“The Raw Shark Texts” is an interesting concept that never really rises above “interesting concept.” It’s a breezy read, moves very quickly and sometimes develops real suspense, and the plot is well thought-out, but it still feels superficial by the very end. Perhaps this is because the characters feel as if they could have been plucked from any novel/movie about twenty-somethings, or perhaps this is because the majority of the text is told through dialogue and seems to ignore the truly complex interiority that it could have explored…but either way, this feels like Bud Lite. It’ll get you through the night, but it’s never going to rise above and really challenge you.
The concept, as I said, is interesting: there exists beneath the “real world” a whole other plain of existence, perhaps another dimension (though–since this book lacks much interiority and real development–we are never sure of the real facts, just the character’s observations), and in this plain of existence, there are seas and seas of creatures who feed on thoughts and memories and ideas. Most often, our dimensions never really meet, but occasionally, when someone falls into heavy thought and abstract conceptualizing…the fish are drawn to that person’s mind, and the sharks begin feeding until the person becomes a hollowed-out shell of their former self. Really crazy stuff, right? Hall has developed a nice little mythology for his novel.

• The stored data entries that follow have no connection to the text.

Computed values

compound & symmetry & theory & result \\
\hline
KInF4 & Pnma & r²SCAN & shear modulus 18.4 GPa; Young's modulus 46.2 GPa; Poisson ratio 0.25; density 3.78 g/cm³; hydrostatic bulk modulus 30.4 GPa; universal anisotropy index 1.4 \\
Sn$_4$SbTeSe$_2$ & P2/m, monoclinic & r²SCAN+rVV10 & formation energy -0.25 eV/atom \\
La$_7$Sb & Fm-3m, cubic & r²SCAN & mean Bader basin volume (La) 32.0 Å³; mean Bader basin volume (Sb) 42.5 Å³ \\
BaPd$_2$Sn$_5$ & Immm, orthorhombic & r²SCAN & nearest neighbours (Pd–Sn) 2.65 Å; nearest neighbours (Ba–Sn) 3.71 Å \\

And I think the overall book serves as an interesting commentary on our times, on the youth generation. We have finally entered an age where we believe we can document everything that happens in our lives: we can take thousands of digital pictures, we can write daily status updates, we can (as I am currently doing) write reviews of each book or movie or album we digest, we can blog our thoughts…We feel lost when we haven’t documented our lives. We fear a life adrift, where we cannot easily load our computers and search through all of the pictures we’ve taken over the past year. What would we do if we lost all of this? What would we do if something had feasted upon our digital selves, erased all of those memories? No matter the danger and cost, of course, we’d try to relocate our selves, which is exactly the mission of Eric Sanderson, the novel’s narrator.
In theory, it’s all very relevant, and very brilliant. It even incorporates innovative fonts, images, and a full flip-book of a shark attack. Very Millennial Generation.
But ultimately, it fails for the same reason that “House of Leaves” failed. It doesn’t really know where it’s going. The end of “Raw Shark Texts” seems to imply that the narrator has been crazy all along, and that he’s imagined all of this happening, which is a real shame and a real cop-out. “House of Leaves” failed because it decided to deliberately confuse and obscure the narrative at the end (likely because Danielewski was himself lost), and “Raw Shark Texts” does the same. Where do we take this story, he must have asked. How do I wrap it up in a way that services both the character, and the commentary I’m writing? When a book tries to serve both character and commentary, all is sacrificed because the character becomes a puppet.
Hall had a chance to truly do something special, here. But in the end, while this is fresh and often compelling, it just turns out to be an interesting little novel, and that’s sad because it could have been much more.